Don't forget that this study only measured math and reading. There are more subjects than math and reading like history, science, art, PE, and music. The public school that my kids attended last year only did math and reading and nothing else. My kids are going to private next year.
Bingo!!!!!!!!! One of the major reasons why we are going private next year.
The sad thing is that we were in a public school that was okay (good test scores, most of the kids were nice, very active parents), and then the district closed it. We then went to a school from H***.
OMG, are they still pushing that new math crap? You did well to get your children out.
No kidding, the storiees I hear from friends who went to public schools are appalling, as if bullying, physical assaults, and teasing are normal parts of a secondary education. My wife works with a teacher who used to teach at the local high school, and her stories are mind-blowing.
Well...just give the parents the vouchers and see which one they choose...

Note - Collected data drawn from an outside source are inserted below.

# Simulated properties of Ba5MgZnFeAgBr18, polymorph S40

The nominal charges in Ba5MgZnFeAgBr18 are Ba +2, Mg +2, Zn +2, Fe +2, Ag +2 and Br -1. A structure search gave the polymorphs and their orderings their names. “The learned potential” is the interatomic potential of that search. Our DFT code, like VASP, is a plane-wave DFT code. r²SCAN+EpsX is a hybrid whose share of exact exchange is set by the crystal's calculated ε∞. These logs supplement a report on the compound, whose other calculations supply the inputs that aren't derived here.

S40, an ordered state, as relaxed in r²SCAN+rVV10 with no U, in fractional coordinates:
P1; a 9.370, b 9.636, c 9.744, α 80.2, β 87.1, γ 89.5
Ba 0.316 0.346 0.980
Ba 0.107 0.827 0.199
Ba 0.526 0.524 0.458
Ba 0.342 0.988 0.665
Ba 0.844 0.159 0.844
Mg 0.908 0.763 0.652
Zn 0.566 0.994 0.161
Fe 0.079 0.393 0.372
Ag 0.623 0.677 0.915
Br 0.033 0.151 0.111
Br 0.429 0.602 0.136
Br 0.757 0.863 0.075
Br 0.295 0.259 0.355
Br 0.629 0.239 0.126
Br 0.813 0.695 0.425
Br 0.444 0.877 0.372
Br 0.863 0.292 0.468
Br 0.169 0.578 0.479
Br 0.692 0.921 0.692
Br 0.064 0.949 0.490
Br 0.152 0.256 0.725
Br 0.837 0.527 0.810
Br 0.061 0.843 0.854
Br 0.538 0.268 0.715
Br 0.028 0.509 0.144
Br 0.400 0.638 0.742
Br 0.374 0.993 0.998
Ba has 7 to 10 Br at 3.15–3.79 Å (uncounted ones from 3.84); Mg has 5 Br at 2.57–2.71 Å; Zn has 4 Br at 2.38–2.46 Å; Fe has 4 Br at 2.34–2.40 Å; Ag has 5 Br at 2.72–2.97 Å.
By those neighbours, the Ba polyhedra share corners, edges and faces with one another and form a three-dimensional network; no two Mg share an anion; no two Zn share an anion; no two Fe share an anion; no two Ag share an anion. All the bonds between cations and anions together form a three-dimensional network.

A calculation below may use another cell or other axes, or relax the structure again.

## Magnetism of Ba5MgZnFeAgBr18, polymorph S40

These runs look for the magnetic ground state. They fix a Hubbard U, try several fillings of the open shells, and go on to compare spin orders where there are any to compare.

Starting structure, polymorph S40 (state S27), as r²SCAN+rVV10 relaxed it
atoms  volume (Å³ an atom)
54     31.736

Our DFT code, linear response in r²SCAN+U, polymorph S40, in a first state, with U in = Ag 4.0 eV, Fe 4.0 eV, cell repeated 1×1×1
Crystal: 54 atoms, lattice volume = 1713.763 Å³
Fe (atom 2 and its equivalents): n₀ = 5.9358, χ₀ = -0.3325 eV⁻¹, χ = -0.1397 eV⁻¹, U = 4.145 eV
Fe (atom 3 and its equivalents): n₀ = 5.9358, χ₀ = -0.3326 eV⁻¹, χ = -0.1397 eV⁻¹, U = 4.146 eV
Ag (atom 42 and its equivalents): n₀ = 9.9699, χ₀ = -0.0057 eV⁻¹, χ = -0.0052 eV⁻¹, U = 17.421 eV
Ag (atom 43 and its equivalents): n₀ = 9.9700, χ₀ = -0.0057 eV⁻¹, χ = -0.0052 eV⁻¹, U = 17.423 eV

Mean energy of the shell's filled levels (eV), polymorph S40, and the U at which r²SCAN+U meets HSE06: U in + (HSE06 − at U in) / (at U in + 1 − at U in)
element  measured from                       HSE06   at U in  at U in + 1  U (eV)
Ag       the mean of the filled Br p levels  -0.451  -1.703   -2.176       1.35

Our DFT code, linear response in r²SCAN+U, polymorph S40, in the lowest state of the search below, with U in = Ag 1.35 eV, Fe 4.15 eV, cell repeated 1×1×1
Crystal: 54 atoms, lattice volume = 1713.763 Å³
Fe (atom 2 and its equivalents): n₀ = 5.9330, χ₀ = -0.3400 eV⁻¹, χ = -0.1397 eV⁻¹, U = 4.208 eV
Fe (atom 3 and its equivalents): n₀ = 5.9329, χ₀ = -0.3324 eV⁻¹, χ = -0.1395 eV⁻¹, U = 4.151 eV
Ag (atom 42 and its equivalents): n₀ = 9.9613, χ₀ = -0.0097 eV⁻¹, χ = -0.0085 eV⁻¹, U = 12.858 eV
Ag (atom 43 and its equivalents): n₀ = 9.9613, χ₀ = -0.0096 eV⁻¹, χ = -0.0085 eV⁻¹, U = 12.898 eV

Mean energy of the shell's filled levels (eV), polymorph S40, and the U at which r²SCAN+U meets HSE06: U in + (HSE06 − at U in) / (at U in + 1 − at U in)
element  measured from                       HSE06   at U in  at U in + 1  U (eV)
Ag       the mean of the filled Br p levels  -0.451  -0.463   -0.927       1.32

U by element, polymorph S40. The U used comes from the state before the last search, as the mean over that element's sites, and the last column is how far it moves when recalculated in that search's lowest state
element  U used (eV)  from              change (eV)
Ag       1.35         matched to HSE06  -0.03
Fe       4.15         linear response   0.03

Occupation-matrix control in r²SCAN+U, polymorph S40, Fe with 6 electrons: 9 of 9 starts converged (the shell has 5 high-spin fillings), and the lowest 9 are listed
start                         above lowest (eV an ion)  gap (eV)  moments (μB)
↑ z2 xz yz x2-y2 xy, ↓ yz     0.0000                    1.19      Fe +4.01,+4.01 Br |m| 0.00 to 0.12 Ag +0.01,+0.01
↑ z2 xz yz x2-y2 xy, ↓ z2     0.0000                    1.21      Fe +4.01,+4.01 Br |m| 0.00 to 0.12 Ag +0.01,+0.01
↑ z2 xz yz x2-y2 xy, ↓ x2-y2  0.0000                    1.20      Fe +4.01,+4.01 Br |m| 0.00 to 0.12 Ag +0.01,+0.01
↑ z2 xz yz xy, ↓ xz xy        0.3609                    0.03      Fe +3.48,+3.48 Ag -0.10,-0.10
↑ z2 xz yz x2-y2 xy, ↓ xy     0.3646                    0.03      Fe +3.47,+3.47 Ag -0.10,-0.10
↑ z2 xz yz xy, ↓ yz xy        0.3647                    0.03      Fe +3.47,+3.48 Ag -0.10,-0.10
↑ z2 xz yz x2-y2 xy, ↓ xz     0.3685                    0.02      Fe +3.49,+3.49 Ag -0.11,-0.11
↑ z2 xz xy, ↓ z2 xz xy        1.5736                    0.10      Fe +0.27,+0.27 Ag +0.10,+0.10
↑ xz yz xy, ↓ xz yz xy        1.5743                    0.06      Fe +0.07,+0.06 Br |m| 0.00 to 0.12 Ag +0.14,+0.14

Occupation-matrix control in r²SCAN+U, polymorph S40, Ag with 10 electrons: 1 of 1 starts converged (the shell has 1 high-spin filling), and the lowest 1 are listed
start                                     above lowest (eV an ion)  gap (eV)  moments (μB)
↑ z2 xz yz x2-y2 xy, ↓ z2 xz yz x2-y2 xy  0.0000                    1.20      Fe +4.01,+4.01 Br |m| 0.00 to 0.12 Ag +0.01,+0.01

U-ramping in r²SCAN+U, polymorph S40
share of U  E (eV)         gap (eV)
0           -194969.48751  0.72
0.1         -194969.13606  0.764
0.2         -194968.79105  0.817
0.4         -194968.12141  0.945
0.6         -194967.48034  1.084
0.8         -194966.86877  1.153
1           -194966.28679  1.202

The routes to the ground state at that U, polymorph S40. Each is named for its start, which the run is free to leave. The fillings tried have the nominal charge's count of electrons, or one within an electron of it. Where none of them beat the state that the search began with, an element's lowest filling is that state's
route                          E (eV)         gap (eV)  moments (μB)
lowest of all                  -194966.28679  1.202     Fe +4.01,+4.01 Br |m| 0.00 to 0.12 Ag +0.01,+0.01
each element's lowest filling  -194966.28679  1.202     Fe +4.01,+4.01 Br |m| 0.00 to 0.12 Ag +0.01,+0.01
Our code's search              -194966.28679  1.201     Fe +4.01,+4.01 Br |m| 0.00 to 0.12 Ag +0.01,+0.01
U-ramping                      -194966.28679  1.202     Fe +4.01,+4.01 Br |m| 0.00 to 0.12 Ag +0.01,+0.01

The state that goes on, after relaxation of the cell and atoms in r²SCAN+U+D4, polymorph S40
state      atoms  volume (Å³ an atom)  space group  E (eV)         gap (eV)  moments (μB)
filling 1  54     32.195               P1           -194971.30262  1.179     Fe +4.03,+4.03 Br |m| 0.00 to 0.12 Ag +0.01,+0.01

The primitive cell to which the supercells and wavevectors below refer, and its spins, polymorph S40
a =   9.4400   0.0065  -0.0427  (Å; length 9.440)
b =  -0.1250  12.4671   0.0070  (Å; length 12.468)
c =  -0.7244  -0.0632  14.7754  (Å; length 14.793)
element  fractional position   moment (μB)
Fe       0.9219 0.4316 0.7960  +4.03
Fe       0.9219 0.9316 0.2961  +4.03

Collinear spin orders in r²SCAN+U, polymorph S40: the lowest 14 of 18, each against parallel spins in its own supercell (rows of the matrix on the primitive cell)
supercell    spins  above parallel (meV a primitive cell)  gap (eV)
200/010/001  uddu   -0.330                                 1.18
100/010/001  ud     -0.248                                 1.18
100/011/002  uudd   -0.248                                 1.17
100/011/002  uuud   -0.234                                 1.17
100/011/002  uddu   -0.232                                 1.18
101/011/002  uudd   -0.182                                 1.17

# Simulated properties of NaZn6Cu6Ag5I24, polymorph S908

The nominal charges in NaZn6Cu6Ag5I24 are Na +1, Zn +2, Cu +1, Ag +1 and I -1. A structure search gave the polymorphs and their orderings their names. “The learned potential” is the interatomic potential of that search. Our DFT code, like VASP, is a plane-wave DFT code. These logs supplement a report on the compound, whose other calculations supply the inputs that aren't derived here.

S908, an ordered state, as relaxed in r²SCAN+rVV10 with no U, in fractional coordinates:
P1; a 8.799, b 11.495, c 14.795, α 91.7, β 90.9, γ 112.4
Na 0.446 0.275 0.257
Zn 0.146 0.343 0.344
Zn 0.169 0.335 0.828
Zn 0.504 0.999 0.998
Zn 0.495 0.998 0.499
Zn 0.830 0.666 0.666
Zn 0.833 0.670 0.164
Cu 0.578 0.668 0.415
Cu 0.584 0.666 0.914
Cu 0.928 0.331 0.076
Cu 0.907 0.333 0.577
Cu 0.249 0.999 0.747
Cu 0.252 0.990 0.252
Ag 0.990 0.001 0.993
Ag 0.993 0.000 0.499
Ag 0.329 0.665 0.664
Ag 0.333 0.670 0.165
Ag 0.665 0.335 0.833
I 0.864 0.735 0.497
I 0.644 0.759 0.254
I 0.436 0.425 0.426
I 0.044 0.088 0.818
I 0.871 0.737 0.995
I 0.640 0.758 0.754
I 0.446 0.422 0.923
I 0.052 0.091 0.321
I 0.205 0.403 0.169
I 0.981 0.425 0.918
I 0.783 0.090 0.091
I 0.369 0.752 0.486
I 0.195 0.400 0.660
I 0.931 0.411 0.415
I 0.776 0.088 0.590
I 0.377 0.753 0.987
I 0.536 0.069 0.831
I 0.307 0.091 0.587
I 0.113 0.756 0.756
I 0.730 0.426 0.149
I 0.541 0.065 0.331
I 0.302 0.079 0.087
I 0.111 0.750 0.258
I 0.705 0.420 0.656
Na has 6 I at 2.97–3.46 Å; Zn has 4 I at 2.53–2.70 Å; Cu has 4 I at 2.56–2.66 Å; Ag has 4 I at 2.79–2.87 Å.
By those neighbours, no two Na share an anion; no two Zn share an anion; no two Cu share an anion; no two Ag share an anion. All the bonds between cations and anions together form a three-dimensional network.

A calculation below may use another cell or other axes, or relax the structure again.

## Thermal expansion and heat capacity of polymorph S908

The phonons here are calculated in the learned interatomic potential that was used for the structure search.

A harmonic crystal doesn't expand. A real one does because its frequencies change with strain, so that straining it can lower the phonons' free energy at the cost of some elastic energy. Two routes are taken. The first expands to first order about the static structure, which gives every direction. The second finds the least of the free energy over several volumes, which also gives the bulk modulus against temperature, but it keeps the static shape of the cell at each volume. Neither includes the change of frequency that the phonons' own amplitudes bring.

### Polymorph S908

The structure (P1, 42 atoms) was taken from DFT and relaxed again in the learned potential, since phonons need a structure at rest in the forces that are used. Its volume went from 32.924 to 32.586 Å³ per atom, a change of −1.0%, and the furthest that an atom moved within the cell was 0.184 Å. The conventional cell is then a = 8.716, b = 11.469 and c = 14.802 Å, with α = 91.4°, β = 90.9° and γ = 112.2°.

The force constants come from moving each of the 42 atoms of the primitive cell by ±0.02 Å along three axes, in a supercell of 210 atoms whose shortest repeat is 18.5 Å. On a mesh of 10×8×6 wave vectors, which avoids Γ, the frequencies reach 6.67 THz and average 2.87 THz. The lowest is 0.08 THz, so none is imaginary.

The mesh's modes are spread as follows, per atom of the crystal. Each mode is divided among the elements by their shares of its kinetic energy.

| Frequency (THz) | All | Na | Cu | Zn | Ag | I |
| --- | --- | --- | --- | --- | --- | --- |
| 0.00 to 0.22 | 0.0019 | 0.0000 | 0.0002 | 0.0002 | 0.0002 | 0.0013 |
| 0.22 to 0.44 | 0.0133 | 0.0001 | 0.0012 | 0.0012 | 0.0018 | 0.0090 |
| 0.44 to 0.67 | 0.0568 | 0.0011 | 0.0053 | 0.0043 | 0.0089 | 0.0373 |
| 0.67 to 0.89 | 0.1801 | 0.0022 | 0.0160 | 0.0102 | 0.0431 | 0.1086 |
| 0.89 to 1.11 | 0.2582 | 0.0016 | 0.0351 | 0.0114 | 0.0516 | 0.1584 |
| 1.11 to 1.33 | 0.2476 | 0.0015 | 0.0385 | 0.0115 | 0.0494 | 0.1467 |
| 1.33 to 1.56 | 0.1575 | 0.0014 | 0.0186 | 0.0182 | 0.0215 | 0.0977 |
| 1.56 to 1.78 | 0.2161 | 0.0016 | 0.0203 | 0.0401 | 0.0122 | 0.1419 |
| 1.78 to 2.00 | 0.1570 | 0.0017 | 0.0222 | 0.0229 | 0.0050 | 0.1052 |
| 2.00 to 2.22 | 0.0209 | 0.0007 | 0.0025 | 0.0023 | 0.0006 | 0.0148 |
| 2.45 to 2.67 | 0.0562 | 0.0002 | 0.0031 | 0.0016 | 0.0016 | 0.0497 |
| 2.67 to 2.89 | 0.0709 | 0.0010 | 0.0045 | 0.0032 | 0.0056 | 0.0566 |
| 2.89 to 3.11 | 0.1080 | 0.0014 | 0.0093 | 0.0036 | 0.0138 | 0.0800 |
| 3.11 to 3.33 | 0.1544 | 0.0070 | 0.0150 | 0.0032 | 0.0357 | 0.0934 |
| 3.33 to 3.56 | 0.1957 | 0.0045 | 0.0294 | 0.0028 | 0.0459 | 0.1131 |
| 3.56 to 3.78 | 0.2052 | 0.0014 | 0.0397 | 0.0025 | 0.0384 | 0.1232 |
| 3.78 to 4.00 | 0.1400 | 0.0004 | 0.0328 | 0.0014 | 0.0153 | 0.0900 |
| 4.00 to 4.22 | 0.1411 | 0.0016 | 0.0508 | 0.0021 | 0.0049 | 0.0817 |
| 4.22 to 4.45 | 0.1190 | 0.0006 | 0.0532 | 0.0120 | 0.0008 | 0.0524 |
| 4.45 to 4.67 | 0.0476 | 0.0015 | 0.0270 | 0.0008 | 0.0001 | 0.0183 |
| 4.89 to 5.11 | 0.0422 | 0.0019 | 0.0005 | 0.0259 | 0.0001 | 0.0137 |
| 5.11 to 5.34 | 0.1293 | 0.0024 | 0.0010 | 0.0831 | 0.0003 | 0.0426 |
| 5.34 to 5.56 | 0.1090 | 0.0136 | 0.0016 | 0.0614 | 0.0002 | 0.0323 |
| 5.56 to 5.78 | 0.0686 | 0.0126 | 0.0004 | 0.0372 | 0.0001 | 0.0182 |
| 5.78 to 6.00 | 0.0706 | 0.0072 | 0.0002 | 0.0435 | 0.0001 | 0.0196 |
| 6.00 to 6.22 | 0.0089 | 0.0006 | 0.0000 | 0.0059 | 0.0000 | 0.0024 |
| 6.45 to 6.67 | 0.0238 | 0.0015 | 0.0001 | 0.0163 | 0.0000 | 0.0060 |

#### Heat capacity and entropy

With x = hν/kT, a mode adds k·x²eˣ/(eˣ − 1)² to the heat capacity, k[x/(eˣ − 1) − ln(1 − e⁻ˣ)] to the entropy, and hν/2 + kT ln(1 − e⁻ˣ) to the free energy. These are averaged over the mesh, and given per atom. The mean square frequency is 10.82 THz², which corresponds to a Debye temperature of (h/k)·√(5⟨ν²⟩/3) = 204 K.

| T (K) | Free energy (meV) | Energy (meV) | Entropy (k) | Cv (k) | Cv (J/(g K)) |
| --- | --- | --- | --- | --- | --- |
| 0 | 17.79 | 17.79 | 0.0000 | 0.0000 | 0.0000 |
| 30 | 17.16 | 18.99 | 0.7073 | 1.0847 | 0.0865 |
| 40 | 16.39 | 20.07 | 1.0680 | 1.4306 | 0.1140 |
| 50 | 15.32 | 21.44 | 1.4196 | 1.7217 | 0.1372 |
| 75 | 11.37 | 25.73 | 2.2220 | 2.2212 | 0.1770 |
| 100 | 5.83 | 30.85 | 2.9025 | 2.4965 | 0.1990 |
| 125 | −1.06 | 36.41 | 3.4780 | 2.6538 | 0.2115 |
| 150 | −9.09 | 42.24 | 3.9710 | 2.7495 | 0.2191 |
| 200 | −28.01 | 54.33 | 4.7781 | 2.8529 | 0.2274 |
| 250 | −50.03 | 66.75 | 5.4208 | 2.9039 | 0.2314 |
| 300 | −74.57 | 79.33 | 5.9530 | 2.9325 | 0.2337 |
| 350 | −101.22 | 92.00 | 6.4064 | 2.9500 | 0.2351 |
| 400 | −129.69 | 104.74 | 6.8012 | 2.9615 | 0.2360 |
| 450 | −159.76 | 117.52 | 7.1505 | 2.9695 | 0.2367 |
| 500 | −191.26 | 130.33 | 7.4636 | 2.9752 | 0.2371 |
| 600 | −257.98 | 156.00 | 8.0068 | 2.9827 | 0.2377 |
| 700 | −329.02 | 181.72 | 8.4670 | 2.9873 | 0.2381 |
| 800 | −403.74 | 207.48 | 8.8661 | 2.9902 | 0.2383 |
| 900 | −481.68 | 233.26 | 9.2184 | 2.9922 | 0.2385 |
| 1000 | −562.51 | 259.05 | 9.5337 | 2.9937 | 0.2386 |

The lattice's heat capacity in S908 (left), and the density of the phonons from which it comes, divided among the elements by their shares of each mode's kinetic energy (right). The curve at constant pressure ends before the strain from warming passes 1.7% in the mean or 3% in one direction.

#### Stiffness

The cell was strained by ±0.6% in each of the six Voigt directions, with shears as engineering strains, and its atoms were relaxed each time. x, y and z are the Cartesian axes in which the conventional cell's unit vectors are a = (1.000, 0.000, 0.000), b = (−0.378, 0.926, 0.000), c = (−0.017, −0.032, 0.999). Stresses are in GPa, and positive in tension.

| Strain | xx | yy | zz | yz | xz | xy | Energy (meV/atom) | Largest shift (Å) |
| --- | --- | --- | --- | --- | --- | --- | --- | --- |
| +xx | 0.199 | 0.077 | 0.094 | 0.020 | −0.004 | −0.001 | 0.124 | 0.021 |
| −xx | −0.208 | −0.081 | −0.099 | −0.020 | 0.004 | 0.001 | 0.128 | 0.021 |
| +yy | 0.077 | 0.218 | 0.076 | 0.005 | −0.003 | −0.002 | 0.136 | 0.028 |
| −yy | −0.081 | −0.226 | −0.081 | −0.005 | 0.003 | 0.002 | 0.139 | 0.023 |
| +zz | 0.094 | 0.076 | 0.211 | −0.015 | 0.001 | −0.001 | 0.131 | 0.025 |
| −zz | −0.100 | −0.081 | −0.220 | 0.017 | −0.001 | 0.001 | 0.135 | 0.022 |
| +yz | 0.020 | 0.004 | −0.016 | 0.044 | −0.002 | 0.000 | 0.028 | 0.021 |
| −yz | −0.020 | −0.005 | 0.016 | −0.043 | 0.002 | 0.000 | 0.028 | 0.024 |
| +xz | −0.004 | −0.003 | 0.000 | −0.002 | 0.066 | 0.020 | 0.042 | 0.017 |
| −xz | 0.004 | 0.003 | −0.002 | 0.002 | −0.067 | −0.020 | 0.042 | 0.018 |
| +xy | −0.001 | −0.002 | −0.002 | 0.000 | 0.020 | 0.046 | 0.030 | 0.016 |

O21 -0.00363 -0.00312 0.00253
O22 -0.00089 -0.00264 -0.00479
O23 0.01049 0.00462 0.00203
O24 -0.00631 -0.00368 0.00684
O25 0.00063 0.01191 0.00940
O26 -0.00590 -0.00259 -0.00105
O27 -0.00053 -0.00164 -0.00288
O28 0.01020 0.01124 -0.01240
O29 0.00433 -0.01177 -0.00990
O30 0.00078 -0.00036 -0.00111
O31 0.00022 -0.00202 0.00308
O32 -0.00210 0.00347 0.00231
O33 0.00361 0.00434 -0.00247
O34 0.00100 -0.00717 -0.00657
O35 0.00788 0.00434 0.00087
O36 0.00396 -0.01357 -0.01234
K1 -0.00364 0.00173 -0.00188
V1 -0.00706 0.00755 -0.00641
V2 0.00146 0.00461 0.00204
V3 0.03328 -0.00359 0.00356
V4 0.01216 0.00643 -0.01630
V5 -0.67736 -0.02869 -0.01529
V6 0.03088 0.05183 -0.03226
V7 0.00153 0.00426 0.00463
V8 -0.01360 0.00664 0.01051
V9 -0.00131 -0.01435 0.00039
V10 0.02974 -0.03644 0.03642
V11 -0.01671 0.00860 0.00789
V12 0.01091 -0.00953 0.00352
Ag1 -0.00087 0.00437 0.00115
Ag2 -0.00128 -0.00079 -0.00444
Au1 0.00049 -0.00054 0.00360
Au2 -0.00165 -0.00110 -0.00134
Au3 -0.00030 -0.00046 0.00231
Au4 -0.00048 -0.00079 0.00091
Au5 0.00250 -0.00055 -0.00152
Au6 0.00056 0.00139 0.00093
Au7 0.01617 0.03449 0.03587
Au8 -0.00077 -0.00510 -0.00082
Au9 0.00330 0.00039 -0.00021

V5 moved by -0.01500 0.00000 -0.00001
O1 0.00123 0.00339 0.00198
O2 -0.00235 0.00005 0.00083
O3 -0.00548 0.01062 0.00516
O4 0.00035 0.00170 -0.00191
O5 0.01089 -0.00099 0.00059
O6 -0.01007 0.01356 -0.01646
O7 0.01018 -0.00470 0.00008
O8 0.00115 -0.00074 0.00023
O9 0.00456 -0.00225 -0.00230
O10 0.00675 -0.00765 -0.00919
O11 -0.00040 0.00143 -0.00717
O12 0.00081 -0.01053 -0.00211
O13 -0.06150 0.03087 0.03054
O14 -0.36139 -0.04839 -0.07317
O15 -0.00134 0.01108 0.01854
O16 -0.09403 -0.02806 0.09309
O17 0.00139 -0.00102 0.00011
O18 -0.07048 0.06822 -0.01021
O19 -0.00146 0.00157 -0.00180
O20 0.01170 -0.00077 -0.00372
O21 0.00392 0.00419 -0.00504
O22 0.00081 -0.00129 -0.00213
O23 0.00913 0.00328 0.00096
O24 0.00095 0.00171 -0.00745
O25 -0.00058 0.01523 0.01276
O26 -0.00811 -0.00233 -0.00103
O27 0.00093 0.00161 0.00309
O28 -0.00386 -0.01235 0.00674
O29 -0.00858 0.01088 0.00950
O30 0.00472 -0.00544 0.00424
O31 -0.00153 0.00110 -0.00226
O32 0.01772 -0.00534 -0.00407
O33 -0.00549 -0.00541 0.00722
O34 0.00036 0.00192 0.00039
O35 -0.00206 -0.00475 0.00151
O36 0.00268 -0.01121 -0.00863
K1 0.00000 -0.00303 0.00147
V1 0.00492 -0.01232 0.00331
V2 -0.00414 0.00132 -0.00431
V3 -0.02775 0.01400 0.01271
V4 -0.01243 -0.00100 0.01765
V5 0.64522 0.01431 -0.00535
V6 -0.01908 -0.05335 0.03215
V7 -0.00351 -0.00135 0.00347
V8 -0.00575 0.00844 0.00277
V9 0.00677 -0.00892 -0.01605
V10 -0.02986 0.02420 -0.05294
V11 0.01373 -0.00417 -0.00305
V12 0.00263 0.01794 0.00240
Ag1 0.00294 -0.00071 -0.00386
Ag2 -0.00373 0.00799 0.00193
Au1 -0.00067 -0.00122 -0.00140
Au2 0.00032 0.00125 0.00225
Au3 -0.00240 0.00043 -0.00288
Au4 0.00025 -0.00056 -0.00050
Au5 -0.00031 0.00151 0.00245
Au6 0.00056 0.00008 -0.00009
Au7 -0.01770 -0.03479 -0.03433
Au8 -0.00077 -0.00076 0.00301
Au9 -0.00074 0.00147 0.00032

V5 moved by 0.00698 0.01328 -0.00001
O1 0.00122 -0.00357 -0.00273
O2 0.00280 0.00161 0.00246
O3 -0.00659 -0.01118 -0.00529
O4 -0.00389 -0.00282 0.00283
O5 -0.02077 0.00431 0.00107
O6 0.01000 -0.01260 0.01754
O7 -0.00411 0.00690 -0.00241
O8 0.00164 0.00022 -0.00014
O9 -0.00317 0.00136 0.00280
O10 -0.00352 0.00092 -0.00332
O11 -0.00109 0.00240 0.00636
O12 -0.00445 0.00225 -0.00265
O13 0.00800 0.22670 0.18095
O14 0.24452 0.07208 0.06507
O15 -0.00053 0.01516 0.01799
O16 0.08104 0.06586 -0.10509
O17 0.00252 -0.00118 -0.00048
O18 -0.01525 0.10694 -0.00272
O19 -0.00168 0.00173 -0.00221
O20 -0.01528 0.00248 0.00802
O21 -0.00308 -0.00385 0.00349
O22 -0.00010 -0.00775 -0.00799
O23 0.01128 0.00510 0.00270
O24 -0.00506 -0.00142 0.00618
O25 -0.00006 0.01416 0.01242
O26 -0.00753 -0.00288 -0.00083
O27 -0.00032 -0.00138 -0.00210
O28 -0.00332 -0.01202 0.00474
O29 0.00144 -0.00846 -0.00462
O30 0.00373 -0.00440 0.00257
O31 0.00250 -0.00626 0.00349
O32 0.01927 -0.00634 -0.00454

I will believe it when the elite stop sending their kids to private schools.
Oh it is worse that the new math. This program adopts the idea that there are different math processes that can be used to figure out problems. Lets teach several of these processes in the hopes that the individual student will gravitate to a process that works for them.
The downside is, that some percentage of students are not able to easily grasp different ways of processing a math problem. So they end up using step 1 from process 1 and step 2 from process 2 and end up with a method that will NEVER reach the right answer.
Worse yet, the school district spent millions on this program and they are not even willing to consider a different approach.